Pope.L: A number of reasons. First I’m interested in the history of interaction called racism. I’m also interested in the idea of racism as a kind telepathy, something that’s not so much about bodies as about how we think about things. It’s a form of dysfunctional communication. As in cyber jargon, the idea of Eracism, suggests a platform that facilitates communication about racism. Racism is not something that simply belongs to the people who do it. It’s multi-directional, it’s more 3 dimensional. I think when a parent of a child is racist to her neighbor even the child is affected. The action of one effects many others.
Afua: Lets discuss Interventionist art. How would you describe it?
Pope.L: It’s a strategy typically, though I’m not as familiar with the term. What I am after in using intervention as a strategy is similar to when a family conducts an intervention with a family member that has a chemical problem. They’re trying to bring attention to a crisis or something important that the individual needs to pay attention to. I think that’s what an interventionist artist does. The focus, however, is society as opposed to the individual. They’re trying to focus or draw attention to something that needs to be dealt with.
Afua: Your art suggests that art should focus on civic or humanitarian concerns. In what way does art have the power to change things?
Pope.L: I think that art helps draw attention to things. Art enlists people to participate in change both within and outside themselves.
Afua: You pasted suspected al-Qaida terrorists on bologna. I assume that this is a commentary on the war. Explain that.
Pope.L: It’s not a commentary on the war. It’s a commentary on how we see the enemy. Those images came from the cover of the news organ, The New York Times. It constructs al-Qaida as ghosts, as not human. If it does anything for these folks, it objectifies their otherness and reduces them to a product, something to be consumed as the enemy.
Afua: Tell me about Distributing Martin?
Pope.L: Distributing Martin is an ongoing project that has taken primarily the form of a blog. A blog is a web log, a cyber log or a journal. Basically this project tells a story of dispersal of Martin Luther King’s body. How do I do this? Several ways. I will tell you one or two; the blog itself mentions 13, 14 or more. The first is the idea of how we remember King. Lets look at one of the postcard projects. I had printed onto 8000 postcards, “This is a painting of Martin Luther King’s penis inside my father’s vagina.” I sent this card to people I randomly selected from telephone directories and, in this way, the message was scattered throughout the 50 states, plus Guam, the Virgin Islands and Puerto Rico. The phrase itself is a turning inside out of King’s body. Asking us to look at his body in a way that we’re not used to, stretching our idea of who he was in ways which we are not used to. The website is www.distributingmartin.com.

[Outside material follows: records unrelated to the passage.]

[GGA-PBE] AlAsNi2 (#26), (010) surface plane, slab thickness = 16.7 Å: WF = 4.69 eV
[HSE06@PBE] zinc-blende BP (F-43m), (110) surface, 16.1 Å film: calculated smallest direct gap = 2.361 eV [experiment: BP (F-43m): smallest direct gap = 4.25 eV (film, photo- and electroreflectance)]
[DFT-LDA] fcc cobalt metal, substitutional Ru, doped with 12.5% ruthenium: DOS near EF (about ±0.4 eV) = 1.527 states/eV per atom, spin polarisation near the Fermi level = -11.95 %, total magnetization of the cell = 8.875 Bohr magnetons, highest spin magnetic moment among all atomic sites = 1.629 Bohr magnetons
[PET-OMAD-S (machine-learned potential)] MoN2Ru (#194): lowest ω_opt(Γ) (< 0 if imaginary) = 80.71 cm⁻¹
[PBE0@PBE] ordered Sn0.75Ge0.25O2 (#65), neutral vacancy on the O sublattice (site 2 of 3), supercell size: 24 atoms: calculated maximum bandgap in the neighbourhood of the Fermi energy = 2.814 eV, calculated electronic gap between occupied and empty levels = 2.814 eV
[r²SCAN] MoN4NbZr2 (#25), neutral vacancy on the Mo sublattice, 32-atom supercell, referenced to the pure elements: defect formation enthalpy ΔHf = 0.31 eV
[GGA-PBEsol] ordered InP0.6As0.4 (#160), (11-20) surface plane, slab thickness = 4.2 Å: electron affinity = 3.64 eV
[PBE+D3(BJ)] SnPtS4 (P2/m): length of lattice vector a = 5.283 Å, lattice parameter b = 3.630 Å, c-axis length = 6.252 Å
[optB88-vdW] Al4CuRu (#123), neutral Cu on the Al site, supercell size: 24 atoms: DOS near EF (about ±0.4 eV) = 0.380 states/eV per atom
[PBE+D3(BJ)] HfS4V (#10), 2D sheet, 4-layer slab: DOS near EF (about ±0.2 eV) = 0.450 states/eV per atom, spin polarisation near the Fermi level = 87.78 %, highest spin magnetic moment among all atomic sites = 1.041 Bohr magnetons
[rigid-ion Morse (force field)] AlMgO4Sc (#160), (11-20) surface plane, slab thickness = 6.5 Å: surface energy γ = 1.62 J/m²
[vdW-DF2] ordered Mg0.5Cd0.25Zn0.25S (#160), neutral vacancy on the S sublattice (next to 3 Mg and 1 Zn), 32-atom supercell, referenced to the pure elements (remark: doubtful: it includes the strain energy of another functional's geometry): defect formation enthalpy ΔHf = 3.98 eV
[DFT-LDA] GeO2 (germanium(IV) oxide) (#194): atomic volume = 19.9 Å3/atom [experiment: GeO2 (P42/mnm): volume = 9.20 Å³/atom (diffraction)]
[GGA-PBEsol] ordered Ta0.75Nb0.25NO (#8), neutral vacancy on the N sublattice (next to 2 Ta), 36-atom supercell, referenced to the pure elements: defect formation enthalpy ΔHf = 3.54 eV
[DFT-LDA] Ga2InP3 (#44), (010) surface plane, slab thickness = 11.8 Å: ionization potential = 5.39 eV
[GGA-PBE] GaAl3PSb3 (Amm2): incompressibility = 54 GPa
[HSE] Pb2SSe (R-3m): calculated maximum bandgap in the neighbourhood of the Fermi energy = 0.849 eV, calculated electronic gap between occupied and empty levels = 0.849 eV [experiment: PbS0.5Se0.5 (alloy, Fm-3m): band gap = 0.33 eV (300 K)]
[HSE06@PBE] ordered In0.5Ga0.25Al0.25As (#8): calculated E_gap = 0.94 eV
[GGA-PBEsol] CHf5N4 (#166), neutral interstitial O, supercell size: 30 atoms: DOS near EF (about ±0.4 eV) = 0.225 states/eV per atom
[TPSS] Mo4IrPt3 (Pmm2) (remark: doubtful: the average over energy may be far from the value at the Fermi level itself, and can even change the other way): DOS near EF (about ±0.4 eV) = 0.592 states/eV per atom
[AM05] AuCu2Mn3Sn2 (#6): magnetization M = 1.17 Bohr magnetons per atom
[GGA-PBE] ordered Zn0.25Cd0.25Hg0.5S (#111) (remark: doubtful): enthalpy of formation = -0.45 eV atom⁻¹
[MACE-MPA-0 (machine-learned potential)] MgTiO3 (magnesium titanium trioxide) (#12): incompressibility = 149 GPa [experiment: MgTiO3 (R-3): bulk modulus = 161 GPa (single crystal, high-pressure single-crystal X-ray diffraction)]
[PET-OMat-S (machine-learned potential)] Zn7Hg2S3Te6 (Cm): incompressibility = 45 GPa
[GGA-PBEsol] CuZn (#166), (11-20) surface plane, slab thickness = 3.9 Å: WF = 4.10 eV
[r²SCAN] elemental silicon-III, (001) surface plane, H-terminated 13.3 Å slab: ionization potential = 4.38 eV
[GGA-PBEsol] IrCuAl2, (110) film, about 8 Å thick, with Pt for the outermost Al: DOS near EF (about ±0.2 eV) = 0.646 states/eV per atom
[GGA-PBE] γ-lithium iron dioxide (remark: not the ground state): atomic volume = 8.5 Å3/atom
[r²SCAN] ordered Ge0.5SiSn0.5C (#156), (11-20) surface plane, slab thickness = 7.0 Å: DOS near EF (about ±0.2 eV) = 0.414 states/eV per atom
[GGA-PBEsol] Cd2SSe (P3m1), neutral S vacancy (site 1 of 2), 32-atom cell (remark: doubtful): calculated maximum bandgap in the neighbourhood of the Fermi energy = 1.086 eV
[vdW-DF-cx] W4Se5Te3 (P3m1), I substituting for Te (site 2 of 3), 1 in 9 (remark: doubtful): total magnetization of the cell = 0.012 Bohr magnetons, highest spin magnetic moment among all atomic sites = 0.002 Bohr magnetons
[GGA-PBEsol] GeHfO8Si2 (#21): enthalpy of formation = -2.60 eV atom⁻¹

{"compound": "Cu2ScSe3", "space_group": "C2/m", "method": "DFT-r2SCAN", "free path beyond which half of the heat is carried at 300 K by the Boltzmann equation in r2SCAN [nm]": 38.7, "share of the heat-carrying phonons' scattering that is by four-phonon collisions at 300 K by the Boltzmann equation in r2SCAN [%]": 9.7}
{"compound": "monoclinic BaZn2(AsO4)2", "space_group": "P2_1/c", "method": "DFT-r2SCAN", "free path beyond which half of the heat is carried at 300 K by the Boltzmann equation in r2SCAN [nm]": 23.3, "share of the heat-carrying phonons' scattering that is by four-phonon collisions at 300 K by the Boltzmann equation in r2SCAN [%]": 34.0}
{"compound": "tetragonal zinc manganese gallium selenide ZnMnGa4Se8", "space_group": "P-4", "method": "r2SCAN+rVV10", "free path beyond which half of the heat is carried at 300 K by the Boltzmann equation in r2SCAN [nm]": 102.2, "share of the heat-carrying phonons' scattering that is by four-phonon collisions at 300 K by the Boltzmann equation in r2SCAN [%]": 8.0}
{"compound": "tetragonal Y2SiS", "space_group": "I4_1/amd", "method": "DFT-r2SCAN", "free path beyond which half of the heat is carried at 300 K by the Boltzmann equation in r2SCAN [nm]": 54.6, "share of the heat-carrying phonons' scattering that is by four-phonon collisions at 300 K by the Boltzmann equation in r2SCAN [%]": 5.5}
{"compound": "monoclinic manganese platinum selenide MnPt2Se6", "space_group": "C2/m", "method": "r2SCAN+rVV10", "free path beyond which half of the heat is carried at 300 K by the Boltzmann equation in r2SCAN [nm]": 101.8, "share of the heat-carrying phonons' scattering that is by four-phonon collisions at 300 K by the Boltzmann equation in r2SCAN [%]": 5.9}
{"compound": "triclinic VS2Br2", "space_group": "P-1", "method": "r2SCAN+rVV10", "free path beyond which half of the heat is carried at 300 K by the Boltzmann equation in r2SCAN [nm]": 38.5, "share of the heat-carrying phonons' scattering that is by four-phonon collisions at 300 K by the Boltzmann equation in r2SCAN [%]": 4.6, "rise in the lattice thermal conductivity in r2SCAN with dispersion forces at 300 K with one isotope of each element [%]": 0.49}
{"compound": "triclinic copper tungsten oxide Cu4W5O17", "space_group": "P-1", "method": "DFT-r2SCAN", "free path beyond which half of the heat is carried at 300 K by the Boltzmann equation in r2SCAN [nm]": 15.7, "share of the heat-carrying phonons' scattering that is by four-phonon collisions at 300 K by the Boltzmann equation in r2SCAN [%]": 16.3}
{"compound": "tetragonal thorium osmium boride ThOs4B4", "space_group": "P4_2/n", "method": "DFT-r2SCAN", "free path beyond which half of the heat is carried at 300 K by the Boltzmann equation in r2SCAN [nm]": 53.1, "share of the heat-carrying phonons' scattering that is by four-phonon collisions at 300 K by the Boltzmann equation in r2SCAN [%]": 3.6, "rise in the lattice thermal conductivity in r2SCAN at 300 K with one isotope of each element [%]": 2.2}
{"compound": "tetragonal AgIn2AsSe2", "space_group": "I-4m2", "method": "r2SCAN+rVV10", "free path beyond which half of the heat is carried at 300 K by the Boltzmann equation in r2SCAN [nm]": 10.0, "share of the heat-carrying phonons' scattering that is by four-phonon collisions at 300 K by the Boltzmann equation in r2SCAN [%]": 35.7}
{"compound": "monoclinic lead aluminum oxide PbAl4O7", "space_group": "C2/c", "method": "DFT-r2SCAN", "free path beyond which half of the heat is carried at 300 K by the Boltzmann equation in r2SCAN [nm]": 9.2, "mean lattice thermal conductivity with one isotope of each element at 300 K by the Boltzmann equation in r2SCAN [W/(m K)]": 5.02, "share of the heat-carrying phonons' scattering that is by four-phonon collisions at 300 K by the Boltzmann equation in r2SCAN [%]": 10.6}
{"compound": "monoclinic Sc4GeTe4", "space_group": "C2/m", "method": "DFT-r2SCAN", "free path beyond which half of the heat is carried at 300 K by the Boltzmann equation in r2SCAN [nm]": 58.4, "share of the heat-carrying phonons' scattering that is by four-phonon collisions at 300 K by the Boltzmann equation in r2SCAN [%]": 5.0}
{"compound": "tetragonal nickel niobium oxide NiNbO4", "space_group": "I4_1md", "method": "DFT-r2SCAN", "free path beyond which half of the heat is carried at 300 K by the Boltzmann equation in r2SCAN [nm]": 22.5, "share of the heat-carrying phonons' scattering that is by four-phonon collisions at 300 K by the Boltzmann equation in r2SCAN [%]": 9.2}
{"compound": "tetragonal HgSiSb2", "space_group": "I-42d", "method": "r2SCAN+rVV10", "free path beyond which half of the heat is carried at 300 K by the Boltzmann equation in r2SCAN [nm]": 27.5, "share of the heat-carrying phonons' scattering that is by four-phonon collisions at 300 K by the Boltzmann equation in r2SCAN [%]": 28.2}
{"compound": "rhombohedral manganese iron sulfide Mn3FeS6", "space_group": "R-3", "method": "DFT-r2SCAN", "free path beyond which half of the heat is carried at 300 K by the Boltzmann equation in r2SCAN [nm]": 17.4, "share of the heat-carrying phonons' scattering that is by four-phonon collisions in r2SCAN at 300 K [%]": 5.31}
{"compound": "tetragonal AgZn2InPo4", "space_group": "I-42m", "method": "DFT-r2SCAN", "free path beyond which half of the heat is carried at 300 K by the Boltzmann equation in r2SCAN [nm]": 72.8, "share of the heat-carrying phonons' scattering that is by four-phonon collisions at 300 K by the Boltzmann equation in r2SCAN [%]": 30.5}
{"compound": "monoclinic Gd3SbO3", "space_group": "C2/m", "method": "DFT-r2SCAN", "free path beyond which half of the heat is carried at 300 K by the Boltzmann equation in r2SCAN [nm]": 23.6, "share of the heat-carrying phonons' scattering that is by four-phonon collisions at 300 K by the Boltzmann equation in r2SCAN [%]": 11.1}
{"compound": "hexagonal scandium indium nitride Sc3InN2", "space_group": "P6_3/mmc", "method": "DFT-r2SCAN", "free path beyond which half of the heat is carried at 300 K by the Boltzmann equation in r2SCAN [nm]": 27.9, "share of the heat-carrying phonons' scattering that is by four-phonon collisions at 300 K by the Boltzmann equation in r2SCAN [%]": 5.9}
{"compound": "Gd3AuO6", "space_group": "P-1", "method": "DFT-r2SCAN", "free path beyond which half of the heat is carried at 300 K by the Boltzmann equation in r2SCAN [nm]": 112.5, "share of the heat-carrying phonons' scattering that is by four-phonon collisions at 300 K by the Boltzmann equation in r2SCAN [%]": 6.8}
{"compound": "orthorhombic calcium tin oxide CaSn2O3", "space_group": "Pnma", "method": "r2SCAN+rVV10", "free path beyond which half of the heat is carried at 300 K by the Boltzmann equation in r2SCAN [nm]": 71.9, "share of the heat-carrying phonons' scattering that is by four-phonon collisions at 300 K by the Boltzmann equation in r2SCAN [%]": 7.0}
{"compound": "triclinic In5SnAs3Te", "space_group": "P1", "method": "r2SCAN+rVV10", "free path beyond which half of the heat is carried at 300 K by the Boltzmann equation in r2SCAN [nm]": 173.6, "share of the heat-carrying phonons' scattering that is by four-phonon collisions at 300 K by the Boltzmann equation in r2SCAN [%]": 16.7}
{"compound": "orthorhombic cesium neodymium manganese sulfide CsNdMnS3", "space_group": "Cmcm", "method": "r2SCAN+rVV10", "free path beyond which half of the heat is carried at 300 K by the Boltzmann equation in r2SCAN [nm]": 11.3, "share of the heat-carrying phonons' scattering that is by four-phonon collisions at 300 K by the Boltzmann equation in r2SCAN [%]": 13.6}
{"compound": "tetragonal silver gallium aluminum sulfide AgGaAl4S8", "space_group": "P-42m", "method": "DFT-r2SCAN", "free path beyond which half of the heat is carried at 300 K by the Boltzmann equation in r2SCAN [nm]": 16.6, "mean lattice thermal conductivity with one isotope of each element at 300 K by the Boltzmann equation in r2SCAN [W/(m K)]": 3.62, "share of the heat-carrying phonons' scattering that is by four-phonon collisions at 300 K by the Boltzmann equation in r2SCAN [%]": 13.4}
{"compound": "tetragonal cadmium manganese aluminum sulfide CdMnAl4S8", "space_group": "P-4", "method": "r2SCAN+rVV10", "free path beyond which half of the heat is carried at 300 K by the Boltzmann equation in r2SCAN [nm]": 131.2, "share of the heat-carrying phonons' scattering that is by four-phonon collisions at 300 K by the Boltzmann equation in r2SCAN [%]": 9.0}
{"compound": "monoclinic barium pentatitanate", "space_group": "P2_1/c", "method": "DFT-r2SCAN", "free path beyond which half of the heat is carried at 300 K by the Boltzmann equation in r2SCAN [nm]": 19.8, "share of the heat-carrying phonons' scattering that is by four-phonon collisions at 300 K by the Boltzmann equation in r2SCAN [%]": 9.3}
DFT results

1. Be2Si2BiAs3 (C2): HSE mean distance from the Bi site to its 4 nearest neighbours 2.536 Å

Ta2Nb4MoC7 [R-3m, rhombohedral] by BEEF-vdW (remark: doubtful: it includes the strain energy of another functional's geometry) → formation enthalpy -0.5 eV atom⁻¹
Sn5Ge4Si7 [Pm] by MACE-MPA-0 (machine-learned potential) → formation enthalpy 0.1 eV atom⁻¹
Ag2CdSnTe2SSe [P1, triclinic] by HSE06 → formation enthalpy -0.4 eV atom⁻¹
ScTiSnN [P63mc, hexagonal] by PBEsol → formation enthalpy -1.3 eV atom⁻¹
Al2NP [Cm, monoclinic] by HSE06 → formation enthalpy -0.9 eV atom⁻¹
rubidium hexafluorobismuthate (RbBiF6) [R-3, rhombohedral] by r2SCAN+SOC → formation enthalpy -2.3 eV atom⁻¹
Sr2SnSbP [Cm, monoclinic] by PET-OMat-S (machine-learned potential) → formation enthalpy -0.8 eV atom⁻¹
Zr2Nb2Ru [R3m] by PET-OMAD-S (machine-learned potential) → formation enthalpy -0.2 eV atom⁻¹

Afua: Your projects have included laying nude in the Project Gallery in New York on a bedspring, crawling urban streets, and eating and regurgitating the Wall Street Journal. What are your boundaries, where do you draw the line?
Pope.L: It’s like asking what is meaningful to you. It also asks you what would you do to preserve your own life or maybe the lives of those you love. It’s a political question, too. So I think you can also ask, what would you do to protect what is most important to you in terms of ideas or beliefs. Like, for example, would murder ever be a choice to solve a problem? Can murder ever be a choice that an artist would make? I think there might be a case somewhere for that. Didn’t Malcolm X say, “by any means necessary? …”
Afua: In The Great White Way performance you were costumed as Superman yet you were crawling and Superman is associated with flying. How do you explain the irony there?
Pope.L: It’s a simple reversal. That which is high is now low. In the Bible that which is the beginning is the end and that which is the end is the beginning.
Afua: What’s coming up?
Pope.L: I’m working on a project currently, called The Black Factory. It’s a mobile library, a gift shop on wheels. The aim is to take blackness where it is needed most. Needless to say, it will travel the United States.